The only problem is that the whole enterprise was something of a betrayal of the public domain. The world’s leading university research libraries were providing millions of books for free to Google, which was then planning to sell search subscriptions to these libraries to access the very same books via the Internet. Google also planned to sell the books at whatever prices it wished to set. One can easily imagine a new giant monopoly with a hammerlock on the digitized knowledge of the past century and beyond.
A number of parties, including Robert Darnton, the University Librarian at Harvard, opposed the Google Books project for locking up knowledge on terms set by Google, rather than allowing it to flow freely, without restriction, as is customary in scholarly commons. The Google digital library project was essentially scuttled in March 2011 when a federal court struck down a settlement that had been negotiated among authors, publishers, Google and others. The court held that it contained too many unlawful, unacceptable provisions.
The good news is that some of the leading research universities in the US have risen to the challenge of creating a better, more accessible knowledge commons. On April 18, the Digital Public Library of America will be launched as a way to make the holdings of US libraries, museums and archives freely accessible to anyone via the Internet. The project represents a grand coalition of collaboration among leading university libraries, foundations and scholars. DPLA describes itself as “an open, distributed network of comprehensive online resources that would draw on the nation’s living heritage from libraries, universities, archives and museums in order to educate, inform and empower everyone in the current and future generations.” Darnton explains the planning, rationale and future of the DPLA in the latest issue of the New York Review of Books.

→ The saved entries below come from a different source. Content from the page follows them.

Simulation summary

crystal & symmetry & method & remark & harmonic average of the effective mass of holes over crystal directions [m₀] \\
\hline
Rb2SiF2Cl4 & C2/m & r2SCAN+SOC & doubtful & 1.661 \\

Calculated properties

CCSD(T)-corrected RPA+rSE//r2SCAN+rVV10 predicts that RuCp2 adsorbed on amorphous Si3N4 with 4.3 NH2 and 4.3 NH per nm² (coverage 0.86 per nm², intact) (remark: not checked against measurements; the cluster correction is less sure than usual; one small patch, and a learned potential made the glass; the surface is metastable, as it has a lower form) has an adsorption energy (negative if bound) of -0.67 eV.
RPBE//r2SCAN+rVV10 predicts that the reaction InCp → In* + C5H5* (InCp = (cyclopentadienyl)indium) on bare TiN(100) (1.16 nm² cell) (remark: not checked against measurements) has a reaction energy (from the separated reactants to the adsorbed products) of 0.52 eV.
PBEsol ΔSCF on r2SCAN geometries gives substitutional B on the As site (B_As) in GaAs (gallium arsenide) (charge -2, atom: Ga with 1 B at 2.08 Å and 3 As at 2.53 Å, 2.1 Å from the defect) (remark: such values missed their lab check, which had only other elements; one k-point can split like atoms by about 0.3 eV) a core-level Ga 2p binding-energy shift (relative to the perfect crystal) of -0.90 eV.
HSE06 on r2SCAN+rVV10 geometries gives polar orthorhombic (Pca21) Hf0.5Zr0.5O2 with Ge on 3.12% of the cation sites (zero stress, single Zr16Hf15GeO64 SQS cell, homogeneous polarization switching with polar and spacer layers interchanged) (remark: not checked against measurements; may be too low, as this method's own top may lie elsewhere; another path to the same state is lower) a switching barrier of 32.1 meV per formula unit.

Calculations on outward diffusion of N at the Al-terminated γ-TiAl(110) surface (indices of the four-atom cell, 1.5 N atoms/nm², from its most stable site up to 2.15 Å deep to that on the surface) with rev-vdW-DF2 (remark: not checked against measurements) yield a rate prefactor (300 °C) of 7.6e+12 s⁻¹.
With r2SCAN, we obtain for F at the Σ5 (310)[001] symmetric tilt grain boundary in fcc Cu (substituting for Cu, 4.95 solute atoms per nm²) (remark: the solute changed the boundary's structure) a shortest F-Cu distance of 2.10 Å, a Bader charge of the F solute of -0.77 e and an expansion normal to the boundary, relative to the clean one of 0.01 Å.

DFT results

According to PBEsol, MgZrO3 (space group R32) has a formation energy of -3.09 eV/atom.
At the HSE06 level, NaCsSe (space group #187) shows an elastic constant C13 of 5.32 GPa, an elastic constant C33 of 25.86 GPa, an elastic constant C44 of 6.42 GPa, a Poisson's ratio (Hill average) of 0.277, a longitudinal speed of sound in a polycrystal of 2.844 km/s and a transverse speed of sound in a polycrystal of 1.579 km/s.
At the PBEsol level, HfTaC (space group #2) shows a density of 14.02 g/cm³ and a mean distance from Hf to its 3 nearest neighbours of 2.275 Å.
According to PET-OMAD-S+D3(BJ) (machine-learned potential), HRhS2 (space group #31) has a lowest optical phonon at the zone centre (negative if imaginary) of 91.81 cm⁻¹.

The project started as a group of forty people meeting in 2010 at Harvard – but it has since grown to be a large, networked affair driven by volunteers, crowdsourcing, open discussions and workshops, and plenary meetings open to the public in major cities. The DPLA’s new platform will provide links to participating institutions and rely on metadata describing content and on open APIs (application programming interfaces) that will allow self-organized linkages and apps to be developed.

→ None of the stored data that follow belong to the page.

When gaseous CrOCl3 (name: trichlorooxochromium) is calculated with CCSD(T)//ωB97X-D3(BJ) (remark: not checked against measurements; a large triples correction; spin-contaminated), the anion vertical detachment energy is 4.66 eV.
When gaseous IrCp(CO)(CNMe) (name: carbonyl(cyclopentadienyl)(methyl isocyanide)iridium) is calculated with PBE0-D3(BJ)//ωB97X-D3(BJ) (remark: not checked against measurements; the ion is at best metastable), the anion vertical detachment energy is 1.22 eV.
When gaseous MnO2 (name: manganese dioxide) is calculated with PBE0-D3(BJ)//ωB97X-D3(BJ) (remark: not checked against measurements; the double hybrid and the other functionals disagree), the anion vertical detachment energy is 2.59 eV.
We ran B2GP-PLYP-D3(BJ)//ωB97X-D3(BJ) on gaseous Fe(CO)3(CNMe) (name: tricarbonyl(methyl isocyanide)iron) (remark: not checked against measurements; spin-contaminated) and found that its anion vertical detachment energy is 1.97 eV.
When gaseous RuCl(NH2) (name: amidochlororuthenium) is calculated with B2GP-PLYP-D3(BJ)//ωB97X-D3(BJ) (remark: not checked against measurements; not a one-electron transition, so may not be a spectrum's first strong band), the anion vertical detachment energy is 2.01 eV.
We ran r2SCAN-D4//ωB97X-D3(BJ) on gaseous RhHCl (name: chlorohydridorhodium) (remark: not checked against measurements; not a one-electron transition, so may not be a spectrum's first strong band) and found that its anion vertical detachment energy is 2.87 eV.
We ran ωB97M-V//ωB97X-D3(BJ) on gaseous BH3(thf) (name: trihydrido(tetrahydrofuran)boron) (remark: not checked against measurements; the ion is at best metastable) and found that its anion vertical detachment energy (the anion is in loosely held pieces) is 0.29 eV.
When gaseous FeBr(CO)2 (name: bromodicarbonyliron) is calculated with PBE0-D3(BJ)//ωB97X-D3(BJ) (remark: not checked against measurements), the anion vertical detachment energy is 2.57 eV.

First-principles data

| formula | symmetry | method | calculated E_g [eV] | measured |
|---|---|---|---|---|
| NpTeCl | #59 | HSE06 | 2.07 | - |
| CeNi2Si2 (cerium nickel silicide) | #139 | HSE06 | 0.00 | band gap 0 eV (a metal, no gap) |
| MnTi2O5 (manganese titanium oxide) | #15 | r2SCAN+U | 1.62 | - |
| Ag2IrCl8 (silver iridium chloride) | #12 | r2SCAN+rVV10 | 0.06 | - |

Q: What does mBJ give for orthorhombic GaZnNO in No. 29 (ε_[100] = -3%, uniaxial)?
A: The calculated band gap is 2.67 eV.

Q: What does PBEsol give for monoclinic PdNiSr2Se4 in No. 12?
A: The volume is 24.4 Å³ per atom.

Q: What does HSEsol give for trigonal TaMoTiC3 in No. 156 (ε_[0001] = -3%, uniaxial)?
A: The density of states within about 0.2 eV of the Fermi level is 0.261 states/eV per atom.

Task: estimate the HISS result for Zr2La2O7 pyrochlore (biaxially strained by +1% in the (001) plane).
Answer: mean electron mass 0.82 electron masses

Q: What does GFN1-xTB (tight binding) give for monoclinic MoNbSe4 in No. 6?
A: The lowest optical phonon at the zone centre (negative if imaginary) is 92.19 cm⁻¹.

Q: What does PET-OMat-S (machine-learned potential) give for orthorhombic Co2FeB in No. 62?
A: The volume is 9.5 Å³ per atom.

Task: estimate the PBEsol result for orthorhombic TiZrRb4As4 in No. 23.
Answer: lowest optical phonon at the zone centre (negative if imaginary) 50.00 cm⁻¹

Q: What does SCAN+rVV10 give for AlGaNAs in Pmm2?
A: The calculated band gap is 0.00 eV.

The whole system will grow organically over time as more and more libraries connect to the system, using the DPLA protocols. With giants like Harvard, the New York Public Library, the Smithsonian Institution and the Internet Archive committed to the DPLA – along with dozens of other, smaller institutions, including forty state digital libraries – the DPLA platform is likely to flourish and grow. Even better, the DPLA infrastructure has been designed to be interoperable with Europeana, the digital aggregator created by the European Union that connects to 27 European countries.

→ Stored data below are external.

{"compound": "RbTaSBr4", "space_group": "C2", "method": "r2SCAN+rVV10", "pressure derivative of the band gap [meV/GPa]": -156, "calculated volumetric deformation potential of the energy gap [eV]": 2.26, "calculated change in the smallest direct energy gap per unit volumetric strain [eV]": 1.73, "bulk modulus under hydrostatic loading [GPa]": 14.5}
DFT results

tetragonal RhPdAs (P4/nmm) by LAK -> calculated bandgap 0.00 eV
orthorhombic Al3Ga4N4P3 (Imm2) by DFT-HSE06 -> calculated bandgap 0.73 eV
DFT results

When CsAu (Pm-3m) is measured, the volume is 38.60 Å³/atom (293 K, diffraction). At the DFT-LDA level, B2 caesium auride shows a cell volume per atom of 33 Å³/atom.
At the PET-OMat-S (machine-learned potential) level, intermetallic Au$_7$Ag$_3$Sn$_2$Bi$_3$ in P3m1 (at 4.5 GPa) shows a cell volume per atom of 22 Å³/atom.
According to rev-vdW-DF2, GeAs2S2Te2 in R-3m has a cell volume per atom of 23 Å³/atom.
At the PW91 level, CdAs2 in I4122 (+2% biaxial strain in the (001) plane) shows a cell volume per atom of 27 Å³/atom.
At the GGA-PBEsol level, the platinum palladium tin silicide PtPdSnSi in Pmc2$_1$ (-1% biaxial strain in the (010) plane) shows a cell volume per atom of 17 Å³/atom.
According to GGA-PBEsol, Na$_2$Mg$_2$CS in P4mm has a cell volume per atom of 18 Å³/atom.
Experimentally, unstrained LuRu3B2 (P6/mmm) has a volume of 12.88 Å³/atom (diffraction). According to GGA-PBEsol, the lutetium ruthenium boride LuRu$_3$B$_2$ in P6/mmm (+3% biaxial strain in the (0001) plane) has a cell volume per atom of 13 Å³/atom.
According to MACE-MPA-0 (machine-learned potential), RuCrCN in P6$_3$mc has a cell volume per atom of 9 Å³/atom.
According to GGA-PBEsol, AlVO3 in Pm-3m has a cell volume per atom of 9 Å³/atom.
At the DFT-LDA level, KGeAsCl$_2$ in P$\bar{6}$m2 (at 4.5 GPa) shows a cell volume per atom of 24 Å³/atom.
At the PET-OMat-S (machine-learned potential) level, the cobalt nickel silicide Co$_2$NiSi$_6$ in P$\bar{3}$m1 (-1.5% biaxial strain in the (0001) plane) shows a cell volume per atom of 13 Å³/atom.
According to DFT-LDA, MgNi2Zn in Fm-3m has a cell volume per atom of 12 Å³/atom.
According to PBEsol+SOC, Hg2SbI in P-6m2 (at 0.5 GPa) has a cell volume per atom of 28 Å³/atom.
At the GGA-PBEsol level, MnPtNi2 in Pmm2 (-1% biaxial strain in the (001) plane) shows a cell volume per atom of 12 Å³/atom.
At the PBE+D3(BJ) level, Na$_2$CuClBr$_2$ in P3m1 shows a cell volume per atom of 22 Å³/atom.
Experiment gives Cd2V2O7 (P-1) a volume of 12.79 Å³/atom (296 K, diffraction). According to PET-OMat-S+D3(BJ) (machine-learned potential), Cd2V2O7 in Fd-3m has a cell volume per atom of 11 Å³/atom.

First-principles data

With DFT (PBE), we obtain for a BaLi₄N₂(1 1 0) slab [No. 141] (t_film = 5.5 Å) a work function Φ of 2.12 eV.

Calculations on S substituting for Sb in zinc-blende GaSb [F-43m] (1 in 16) with DFT (PBEsol) (remark: doubtful) yield a ΔE_sub of 0.01 eV.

First-principles data

- Sr3AlN3 (0001) surface (space group P6_3/m): r²SCAN E_surf 0.61 J/m^2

Computed values

Ti6CN5 (No. 155) by AM05 => mean density of states in a window of roughly ±0.4 eV centred on EF 0.761 states/eV per atom, spin polarization P close to the Fermi level 10.06 %, maximum local spin moment 0.178 μB
BiCuS2 (No. 62) by r²SCAN => average volume per atom 22 Å^3/atom; vs expt.: volume = 21.85 Å³/atom (diffraction)
N2Te3O2 (C2/c) by rVV10 => lowest ω_opt(Γ) (< 0 if imaginary) 28.90 cm^-1
Ni3PtSi2 (No. 99) by LDA => average volume per atom 12 Å^3/atom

With HSE06, we obtain for Nb2Na2Se3S in No. 156 a heat of formation of -1.22 eV per atom.

With BEEF-vdW, we obtain for Heusler FeCo2In in Fm-3m a heat of formation of 0.07 eV per atom.

With r2SCAN-L, we obtain for HgAg2Pd4 in No. 71 a heat of formation of -0.09 eV per atom.

Calculations on SnCo2Pd5 in No. 139 with MACE-MPA-0 (machine-learned potential) yield a heat of formation of -0.19 eV per atom.

Calculations on InFe2Si in No. 123 (FM state) with TM yield a heat of formation of -0.13 eV per atom.

Calculations on ordered Fe3Ga0.5In0.5 in No. 123 with PBEsol yield a heat of formation of 0.02 eV per atom.

Calculations on Sn5RhU in No. 123 with LDA yield a heat of formation of -0.17 eV per atom.

With PET-OMat-S (machine-learned potential), we obtain for PtCaSi3 in No. 65 a heat of formation of -0.58 eV per atom.

With PBEsol, we obtain for RaSrCaFeSe6 in F-43m a heat of formation of -1.03 eV per atom.

Calculations on TiSc4Te3 in No. 221 with GAM (remark: doubtful) yield a heat of formation of -0.02 eV per atom.

With LDA, we obtain for Li2SiTe3 in No. 44 (remark: doubtful: it includes the strain energy of another functional's geometry) a heat of formation of -0.48 eV per atom.

Calculations on La2Ba2O5 in No. 123 with LDA yield a heat of formation of -3.10 eV per atom.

DFT results

At the DFT (r2SCAN) level, a (10-14)-oriented surface of BiAl(BO3)2 (No. 148) (on: cation) shows an energy change upon CO adsorption on a metal or metalloid ion of -0.35 eV, an energy change upon H2O adsorption on a metal or metalloid ion of -0.92 eV and an adsorption energy difference (CO minus H2O) at a metal or metalloid cation site of 0.57 eV.
At the DFT (r2SCAN) level, a (1 1 1)-oriented surface of aluminate sodalite Sr4Al6O12S (remark: may be polar) shows a γ_surf of 1.4 J/m^2.
According to hybrid DFT (HSE06), In2O3 (No. 62) has a calculated band-gap energy of 1.7 eV. As measured, In2O3 (Ia-3) has a band gap of 2.8 eV (indirect).
According to the study of doping limits (r2SCAN, against HSE06's band edges), BiScO4 (I41md) has a Fermi-level limit for hole doping, measured upward from the top of the valence band of 1.31 eV and an n-type doping limit (E_CBM − EF) of -0.71 eV.
According to DFT (r2SCAN), Li4TeO5 (No. 2) has an atomic volume of 9 Å3/atom. As measured, it has a volume of 9.12 Å³/atom (diffraction).
At the r2SCAN+rVV10 level, the neutral V_Cu defect in BaCuTe2 (No. 129) (Cu-rich) shows a formation energy E_f of 0.4 eV.
According to r2SCAN+rVV10, CuGa3As2Se2 (P-4m2) has a density of 5.47 g/cm³, an energy above the convex hull of competing phases of 10 meV atom⁻¹ and an E_coh per atom of 3.59 eV atom⁻¹.
According to DFT (r2SCAN), the (1-10) surface of Gd3CuO6 (P-1) has an ionization potential (IP) of 5.9 eV.
According to HSE06+D3, Cu3AsTe4 (No. 121) has an E_f of 0.0 eV atom⁻¹.
At the DFT (r2SCAN) level, Zr3Ge (No. 86) shows a density of 6.81 g/cm³, an energy above the convex hull of competing phases of 8 meV atom⁻¹, an E_coh per atom of 5.83 eV atom⁻¹ and a N(EF) of 0.99 per eV per atom.
According to r2SCANh, MgV2O5 (No. 63) has a calculated minimum direct energy gap of 3.10 eV, a density of 3.42 g/cm³ and an energy above the convex hull of competing phases of 6 meV atom⁻¹.
According to r2SCAN+rVV10, Rb2Hg3Br8 (No. 12) has a K0 of 12 GPa.
According to r2SCAN+rVV10, a (0 2 1)-oriented surface of KNa3Ga4Se6 (No. 12) has a γ_surf of 0.5 J/m^2.
At the DFT (r2SCAN) level, a (0 1 0)-oriented surface of ZrGe2 (No. 63) (remark: on (010), O next to Zr, H to Ge and Zr) shows a ΔE‡_diss from H2O(g) (r²SCAN) of 0.59 eV, a r2SCAN E_act for H2O_ads dissociation of 1.09 eV, a r2SCAN transition-state energy for H2O dissociation of 0.593 eV and an energy of dissociatively adsorbed H2O with adjacent fragments, using the r²SCAN functional of -0.09 eV.
According to DFT (r2SCAN), a (0 0 1)-oriented surface of Ca23MgTi4O32 (No. 65) has a γ_surf of 0.7 J/m^2.
According to hybrid DFT (HSE06), InNbO4 (No. 13) has an n-type Fermi surface complexity factor Nv*K* from HSE06 of 2.2, a HSE06 conduction-band effective mass in the light-mass direction of 0.95 m_e, a largest principal electron effective mass (HSE06) of 1.73 m_e, a smallest HSE06 direct gap between the first and second conduction bands near the band edge of 0.10 eV, an assured n-type complexity factor calculated with the HSE06 hybrid functional of 2 and an assured electron density-of-states effective mass (HSE06) of 1.99 m_e.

First-principles data

[r2SCAN+rVV10] melonite (nickel ditelluride): energy of exfoliation = 35.8 meV/Å²
[GGA-PBEsol] SrSi4O9 [P-6c2]: volume = 11.9 Å3/atom
[r2SCAN+rVV10] Au2ScYb [Fm-3m]: volume = 20.6 Å3/atom
[r²SCAN] kieserite (MgSO4·H2O): volume = 9.9 Å3/atom [lab value: volume = 9.88 Å³/atom (diffraction)]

There are complications in evolving the DPLA forward, namely certain copyright restrictions that are bothersome or unresolved. In this time of austerity, it is also likely that the project could move slowly because of limited budgets for digitizing works and for creating more efficient computer “backends,” better metadata, and so forth. But that should not detract from the significant achievement that the DPLA represents: a shared, technically advanced platform upon which a vast new commons of knowledge can be built and to which thousands upon thousands of institutions can contribute, and receive.
A hearty welcome, then, to the arrival of the Digital Public Library of America – and a thank-you to the visionary libraries, scholars, foundations and others who helped make this happen. It is rare these days for such ambitious, open-ended projects to be imagined, let alone organized and launched. The DPLA is a really big idea – a new commons infrastructure – that seems destined to be a wild, brilliant success.
Comments
Thrilling news!
Hi David,I had not been following the details of Google's attempt to digitize books. For some reason I hadn't realized, "The world’s leading university research libraries were providing millions of books for free to Google, which was then planning to sell search subscriptions to these libraries to access the very same books via the Internet. Google also planned to sell the books at whatever prices it wished to set. One can easily imagine a new giant monopoly with a hammerlock on the digitized knowledge of the past century and beyond." :( So, after that disappointment, it was much needed good news to hear not only that Google's plans fell through, but that they're being supplanted by this thrilling DPLA plan!That said, I'm sad, although not surprised, to hear that there are "complications in evolving the DPLA forward, namely certain copyright restrictions that are bothersome or unresolved." Might you be able and willing and to provide a link that goes into more detail on these? Thanks if so! :)Also sad, but not suprised to hear that, "[i]n this time of austerity, it is also likely that the project could move slowly because of limited budgets for digitizing works and for creating more efficient computer 'backends,' better metadata, and so forth."Yet, I share in your sense that none of these challenges detracts much from "the significant achievement that the DPLA represents: a shared, technically advanced platform upon which a vast new commons of knowledge can be built and to which thousands upon thousands of institutions can contribute, and receive."So exciting! Thanks for sharing!Warmly,Tiffany Clark, Esq.